Thursday, November 29, 2012

Horizontal Stripes

Chances are I would NOT feel inclined to date someone in jail/prison ( and I would think most of the female population would agree with me. By most, I am not including the woman currently entertaining the Menendez brothers).

Due to current conditions, meaning their are no real possible options, should we resort to the boys behind the bars? I mean, they need love too, right? I am writing this based on a conversation I had with a friend a few weeks ago. So, without any further ado, here is how it went down. No cocktails were involved either. Just a few sober people discussing men and prison. What's next? A discussion about soap on a rope? We'll leave that for next time.

My friend is in the midst of a divorce. The logistics of the paperwork have not been fully completed but matters of the heart had left this couple way before a paper clip was even attached to what inevitably would go into a manila envelope. She has her own career and has started to put the pieces together of this new life. She is also ready to start dating again. So when she asked me where I go to meet men I told her my guess is as good as hers.

As you get older your options start to dwindle. A bar is no longer the place to meet someone of quality ( even though I'm sure some people do). Quality is the key but where would you even begin to look?

It got me thinking. The older we get the more baggage people need to check. And I am NOT talking about children because I don't consider them baggage. What's a deal breaker? A guy with a wrap sheet so long it makes Lindsay Lohan look like a nun? But at this age should we just expect it? And not only that but most people are not even honest about all the crimes they may have committed.

Here comes the most ridiculous conclusion that we both came up with. Cutting out the middle man and going straight to the prison. I mean you would be able to pick your crime of choice. Sex offenders are off limits. No bargaining there but what about a nice drug dealer? Or a pimp? Maybe a white collar crime? Tax evasion? My favorite? The arsonist. Everyone likes a nice campfire. You do realize we were just kidding?! It did give us a good laugh though.

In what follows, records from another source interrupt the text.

DFT results

[r2SCAN] tetragonal Cs2VCl5Br (I4mm): theoretical density = 3.421 g/cm^3, ⟨d_NN⟩ = 2.640 Å, a-axis lattice constant = 7.349 Å, lattice parameter c = 10.31 Å, mean bond length between the Cs site and its 12 nearest neighbours = 3.674 Å
[PBEsol] MnFe2Al4 (R-3m) (remark: not the ground state): theoretical density = 4.945 g/cm^3, ⟨d_NN⟩ = 2.433 Å, a-axis lattice constant = 4.132 Å, lattice parameter c = 18.71 Å, mean bond length between the Fe site and its 11 nearest neighbours = 2.569 Å
[HSE06] orthorhombic MgNb2O5 (Cmcm): theoretical density = 4.879 g/cm^3, ⟨d_NN⟩ = 1.959 Å, a-axis lattice constant = 3.714 Å, b lattice parameter = 10.88 Å, lattice parameter c = 9.778 Å, mean bond length between the Nb site and its 6 nearest neighbours = 2.122 Å
[r2SCAN] cubic NaSrHfBiO6 (F-43m): theoretical density = 7.109 g/cm^3, a-axis lattice constant = 8.218 Å
[r2SCAN] SnPb2STe2 (Imm2): theoretical density = 7.216 g/cm^3, ⟨d_NN⟩ = 3.040 Å, a-axis lattice constant = 4.435 Å, b lattice parameter = 6.317 Å, lattice parameter c = 13.48 Å, mean bond length between the Pb site and its 6 nearest neighbours = 3.194 Å
[HSE06] orthorhombic Zn4SeSTe2 (Ama2): theoretical density = 5.204 g/cm^3, ⟨d_NN⟩ = 2.449 Å, a-axis lattice constant = 8.284 Å, b lattice parameter = 8.279 Å, lattice parameter c = 11.68 Å
[PBEsol] tetragonal Cs2RbSbF6 (I4/m): theoretical density = 4.393 g/cm^3, ⟨d_NN⟩ = 2.419 Å, a-axis lattice constant = 6.726 Å, lattice parameter c = 9.809 Å, mean bond length between the Sb site and its 6 nearest neighbours = 2.206 Å
[HSE06] rhombohedral Cs2SrTe2O8 (R-3m): theoretical density = 4.716 g/cm^3, ⟨d_NN⟩ = 2.024 Å, a-axis lattice constant = 6.216 Å
[PBEsol] tetragonal Sc2RePt3Si4 (P-4m2): theoretical density = 10.01 g/cm^3, ⟨d_NN⟩ = 2.512 Å, a-axis lattice constant = 4.066 Å, lattice parameter c = 9.772 Å, mean bond length between the Sc site and its 16 nearest neighbours = 3.141 Å
[r2SCAN] tetragonal GeSc2Te4 (I-4m2): theoretical density = 5.472 g/cm^3, ⟨d_NN⟩ = 2.906 Å, a-axis lattice constant = 5.907 Å, lattice parameter c = 11.71 Å, mean bond length between the Sc site and its 6 nearest neighbours = 2.935 Å
[HSE06] SnSeTe (I212121): theoretical density = 4.818 g/cm^3, ⟨d_NN⟩ = 2.618 Å, a-axis lattice constant = 6.271 Å, b lattice parameter = 6.619 Å, lattice parameter c = 10.80 Å, mean bond length between the Sn site and its 4 nearest neighbours = 2.651 Å
[r2SCAN] trigonal RuCoPbO6 (P-31c): theoretical density = 7.139 g/cm^3, ⟨d_NN⟩ = 1.926 Å, a-axis lattice constant = 5.045 Å, lattice parameter c = 9.774 Å
[PBEsol] tetragonal Pb2Hg3Te5 (I-4m2): theoretical density = 7.016 g/cm^3, ⟨d_NN⟩ = 2.892 Å, a-axis lattice constant = 4.730 Å, lattice parameter c = 35.00 Å, mean bond length between the Pb site and its 4 nearest neighbours = 3.114 Å
[HSE06] cubic Cs2InBiBr6 (Fm-3m), under biaxial strain of +1% in the (001) plane: theoretical density = 4.131 g/cm^3, ⟨d_NN⟩ = 3.158 Å, shortest Bi–X distance (X in the first shell) = 2.855 Å, maximum distance from Bi to its first-shell neighbors = 2.869 Å, perpendicular strain ε_⊥ along the (001) normal = -0.233 %
[r2SCAN] monoclinic Sn3Zn3SeTe5 (P2/m): theoretical density = 6.531 g/cm^3, ⟨d_NN⟩ = 2.868 Å, a-axis lattice constant = 7.308 Å, b lattice parameter = 4.279 Å, lattice parameter c = 10.32 Å, β (conventional cell) = 91.69 °
[rev-vdW-DF2] orthorhombic CrSBr (Pmmn): theoretical density = 4.115 g/cm^3, ⟨d_NN⟩ = 2.422 Å, a-axis lattice constant = 3.521 Å, b lattice parameter = 4.707 Å, lattice parameter c = 7.985 Å, mean bond length between the Br site and its 2 nearest neighbours = 2.507 Å; vs experimental value: density 4.148 g/cm³ (single crystal, 100 K, single-crystal XRD), a = 3.513, b = 4.746, c = 7.917 Å (single crystal, 15 K, synchrotron single-crystal X-ray diffraction, on the paper's own axes)
[r2SCAN] rhombohedral InGa2BSb4 (R3m): theoretical density = 5.645 g/cm^3, ⟨d_NN⟩ = 2.545 Å, a-axis lattice constant = 4.258 Å, lattice parameter c = 42.26 Å, mean distance between the Sb site and its first-shell neighbors = 2.623 Å
[HSE06] tetragonal Na2LaYS4 (I-4m2): theoretical density = 3.491 g/cm^3, ⟨d_NN⟩ = 2.785 Å, a-axis lattice constant = 5.655 Å, lattice parameter c = 11.96 Å, mean bond length between the Na site and its 6 nearest neighbours = 2.953 Å
[PBEsol] trigonal CoNiIr (P3m1): theoretical density = 14.32 g/cm^3, ⟨d_NN⟩ = 2.484 Å, a-axis lattice constant = 2.600 Å, lattice parameter c = 6.137 Å, mean bond length between the Ir site and its 12 nearest neighbours = 2.592 Å
[r2SCAN] orthorhombic SrNiGa2 (Cmcm): theoretical density = 5.829 g/cm^3, ⟨d_NN⟩ = 2.625 Å, a-axis lattice constant = 4.391 Å, b lattice parameter = 17.03 Å, lattice parameter c = 4.356 Å, mean distance between the Ga site and its first-shell neighbors = 2.499 Å
[HSE06] Li2MgSnS4 (I-4): theoretical density = 2.666 g/cm^3, ⟨d_NN⟩ = 2.416 Å, a-axis lattice constant = 5.673 Å, lattice parameter c = 11.04 Å, mean bond length between the Sn site and its 4 nearest neighbours = 2.397 Å
[PBEsol] cubic Pd7Ni (Fm-3m), (111)-layered antiferromagnetic order: theoretical density = 11.82 g/cm^3, ⟨d_NN⟩ = 2.711 Å
[r2SCAN] tetragonal Sr4In2P (I41/amd): theoretical density = 3.862 g/cm^3, ⟨d_NN⟩ = 3.071 Å, a-axis lattice constant = 5.704 Å, lattice parameter c = 32.31 Å, mean bond length between the P site and its 6 nearest neighbours = 2.873 Å
[r2SCAN] tetragonal Ta3Ti3In2 (I4mm): theoretical density = 10.33 g/cm^3, ⟨d_NN⟩ = 2.832 Å, a-axis lattice constant = 4.778 Å, lattice parameter c = 12.90 Å, mean bond length between the Ti site and its 9 nearest neighbours = 2.892 Å
[r2SCAN] MgWSe4 (P2/c): theoretical density = 6.123 g/cm^3, ⟨d_NN⟩ = 2.459 Å, a-axis lattice constant = 5.928 Å, b lattice parameter = 7.591 Å, lattice parameter c = 6.317 Å, β (conventional cell) = 90.64 °
[PBEsol] monoclinic Zn7S5Se2 (C2/m): theoretical density = 5.548 g/cm^3, ⟨d_NN⟩ = 2.465 Å, a-axis lattice constant = 15.72 Å, b lattice parameter = 3.590 Å, lattice parameter c = 8.876 Å, β (conventional cell) = 112.0 °
[rev-vdW-DF2] monoclinic CuGaTe2 (Pm): theoretical density = 6.247 g/cm^3, ⟨d_NN⟩ = 2.664 Å, a-axis lattice constant = 4.191 Å, b lattice parameter = 4.153 Å, lattice parameter c = 5.937 Å, β (conventional cell) = 92.22 °; vs experimental value: CuGaTe2 (chalcopyrite, I-42d): density 5.95 g/cm³ (298 K)
[r2SCAN] tetragonal HfMn2Ga5 (I4/mmm), (100)-layered antiferromagnetic order: theoretical density = 8.464 g/cm^3, ⟨d_NN⟩ = 2.675 Å
[rev-vdW-DF2] trigonal Ta2Re2Se5Te3 (P3m1): theoretical density = 9.111 g/cm^3, ⟨d_NN⟩ = 2.627 Å, a-axis lattice constant = 3.499 Å, lattice parameter c = 25.98 Å, mean bond length between the Ta site and its 6 nearest neighbours = 2.653 Å
[r2SCAN] Al2NbB4 (Immm): theoretical density = 4.707 g/cm^3, ⟨d_NN⟩ = 2.000 Å, a-axis lattice constant = 3.053 Å, b lattice parameter = 3.450 Å, lattice parameter c = 12.73 Å, mean bond length between the Al site and its 7 nearest neighbours = 2.307 Å
[r2SCAN+D3(BJ)] V2TiReS8 (Pm): theoretical density = 4.668 g/cm^3, ⟨d_NN⟩ = 2.352 Å, a-axis lattice constant = 6.344 Å, b lattice parameter = 12.06 Å, lattice parameter c = 6.356 Å, β (conventional cell) = 119.9 °
[r2SCAN] tetragonal Sr2ZrPdO6 (P4/mmm), P4/mmm ordered phase, 33% dissimilar pairs: theoretical density = 5.806 g/cm^3, ⟨d_NN⟩ = 2.161 Å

On the serious side I am a full-on optimist and believe you can find someone without having to go the county jail. Plus, I am a terrible baker and with Hostess out of business I would never be able to hide the razor blade in a funfetti cake. With that creme center you would need a Twinkie to discreetly hide that kind of paraphernalia.

 As for my friend, she will find that nice guy minus the horizontal stripes or orange jumpsuit.

 Me? I might take a class on cake making.